Reputation: 1523
I am trying to use case_when
to modify/mutate a column based on two separate inputs. One that used to create the LHS logical and the respective input value on the RHS. An example is provided below.
library(dplyr)
library(purrr)
library(tibble)
df <- tibble(var = paste0(rep("var", 10), 1:10),
label = c("label1", "label2", rep(NA, 7), "label10"))

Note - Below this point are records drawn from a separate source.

First-principles data

gaseous RhCp, name: (cyclopentadienyl)rhodium
functional: ωB97X-D3(BJ)
Hirshfeld charge on the Rh atom: 0.29 e
Hirshfeld charge on the cyclopentadienyl ligand: -0.29 e
Hirshfeld spin population on the Rh atom: 1.58
Hirshfeld spin population on the cyclopentadienyl ligand: 0.42

gaseous RhF(CO)3, name: tricarbonylfluororhodium
functional: ωB97X-D3(BJ)
Hirshfeld charge on the Rh atom: 0.25 e
Hirshfeld charge on the F atom: -0.39 e
least positive Hirshfeld charge on one carbonyl ligand: -0.05 e
most positive Hirshfeld charge on one carbonyl ligand: 0.09 e

gaseous RhCp(C2Me2)(CO)⁺, doublet, cation of: (2-butyne)(carbonyl)(cyclopentadienyl)rhodium
functional: ωB97X-D3(BJ)
Hirshfeld charge on the Rh atom: 0.38 e
Hirshfeld charge on the cyclopentadienyl ligand: 0.27 e
Hirshfeld charge on the 2-butyne ligand: 0.25 e
Hirshfeld charge on the carbonyl ligand: 0.09 e
Hirshfeld spin population on the Rh atom: 0.59
Hirshfeld spin population on the cyclopentadienyl ligand: 0.28

gaseous RhCp(py)⁺, doublet, rearranged, cation of: (cyclopentadienyl)(pyridine)rhodium
functional: ωB97X-D3(BJ)
Hirshfeld charge on the Rh atom: 0.44 e
Hirshfeld spin population on the Rh atom: 0.71

gaseous Rh(acac)2, name: bis(acetylacetonato)rhodium
functional: ωB97X-D3(BJ)
Hirshfeld charge on the Rh atom: 0.48 e
Hirshfeld charge on each acetylacetonato ligand: -0.24 e
Hirshfeld spin population on the Rh atom: 0.97
Hirshfeld spin population on each acetylacetonato ligand: 0.02

gaseous Rh(MeCp)⁻, quartet, anion of: (methylcyclopentadienyl)rhodium
functional: ωB97X-D3(BJ)
Hirshfeld charge on the Rh atom: -0.37 e
Hirshfeld charge on the methylcyclopentadienyl ligand: -0.63 e
Hirshfeld spin population on the Rh atom: 2.59
Hirshfeld spin population on the methylcyclopentadienyl ligand: 0.41

gaseous RhH2Cl, name: chlorodihydridorhodium
functional: ωB97X-D3(BJ)
remark: a species has a lower, rearranged form
Hirshfeld charge on the Rh atom: 0.34 e
Hirshfeld charge on each H atom: -0.04 e
Hirshfeld charge on the Cl atom: -0.25 e

gaseous RhMe(CO)4⁻, doublet, anion of: tetracarbonyl(methyl)rhodium
functional: ωB97X-D3(BJ)
remark: the ion is at best metastable
Hirshfeld charge on the Rh atom: 0.18 e
Hirshfeld charge on the methyl ligand: -0.28 e
least positive Hirshfeld charge on one carbonyl ligand: -0.36 e
most positive Hirshfeld charge on one carbonyl ligand: -0.18 e
Hirshfeld spin population on the Rh atom: 0.23
Hirshfeld spin population on the methyl ligand: 0.09

gaseous RhF6⁻, triplet, anion of: rhodium hexafluoride
functional: ωB97X-D3(BJ)
Hirshfeld charge on the Rh atom: 0.83 e
least positive Hirshfeld charge on one F atom: -0.32 e
most positive Hirshfeld charge on one F atom: -0.27 e
Hirshfeld spin population on the Rh atom: 1.36
lowest Hirshfeld spin population on one F atom: 0.08
highest Hirshfeld spin population on one F atom: 0.15

gaseous RhH⁺, doublet, cation of: rhodium monohydride
functional: ωB97X-D3(BJ)
Hirshfeld charge on the Rh atom: 0.95 e
Hirshfeld charge on the H atom: 0.05 e
Hirshfeld spin population on the Rh atom: 1.05
Hirshfeld spin population on the H atom: -0.06

gaseous RhCp⁺, doublet, cation of: (cyclopentadienyl)rhodium
functional: ωB97X-D3(BJ)
Hirshfeld charge on the Rh atom: 0.63 e
Hirshfeld charge on the cyclopentadienyl ligand: 0.37 e
Hirshfeld spin population on the Rh atom: 0.76
Hirshfeld spin population on the cyclopentadienyl ligand: 0.24

gaseous Rh(acac)(C2H4)2⁻, doublet, anion of: (acetylacetonato)bis(ethylene)rhodium
functional: ωB97X-D3(BJ)
Hirshfeld charge on the Rh atom: 0.33 e
Hirshfeld charge on the acetylacetonato ligand: -0.58 e
Hirshfeld charge on each ethylene ligand: -0.38 e
Hirshfeld spin population on the Rh atom: 0.93
Hirshfeld spin population on the acetylacetonato ligand: 0.08
Hirshfeld spin population on each ethylene ligand: -0.01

match_var <- paste0(rep("var", 7), 3:9)
new_labels <- paste0(rep("add_this_label", 7), 3:9)
df %>%
mutate(test = map2(match_var , new_labels,
~case_when(
var == .x ~ .y,
TRUE ~ label
)
))
I think the issue is that within case_when
everything is evaluated as expression but I'm not completely sure. One can manually type out all 7 lines within case_when
but my application requires me to accomplish this when the vectors match_vars
and new_labels
are very long - making manual typing of case_when
infeasible.
df %>%
mutate(label = case_when(
var == match_var[1] ~ new_labels[1],
var == match_var[2] ~ new_labels[2],
var == match_var[3] ~ new_labels[3],
var == match_var[4] ~ new_labels[4],
var == match_var[5] ~ new_labels[5],
var == match_var[6] ~ new_labels[6],
var == match_var[7] ~ new_labels[7],
TRUE ~ label
))
EDIT: the desired result can be accomplished using a for
loop but now I want to know if is this possible using case_when
and map2_*
function?
for (i in seq_along(match_var)) {
df$label <- ifelse(df$var == match_var[i], new_labels[i], df$label)
}
Upvotes: 5
Views: 4042
Reputation: 153
Since you're comparing the ==
condition, this can also be done with dplyr::recode
using a named vector (note the need for unquote splicing !!!
):
df %>%
mutate(
label = recode(
var,
!!!setNames(new_labels, match_var),
.default = label
)
)
Upvotes: 1
Reputation: 3700
You can join the new labels to the data frame and fill in with the old label as necessary.
library("tidyverse")
df <- tibble(var = paste0(rep("var", 10), 1:10),
label = c("label1", "label2", rep(NA, 7), "label10"))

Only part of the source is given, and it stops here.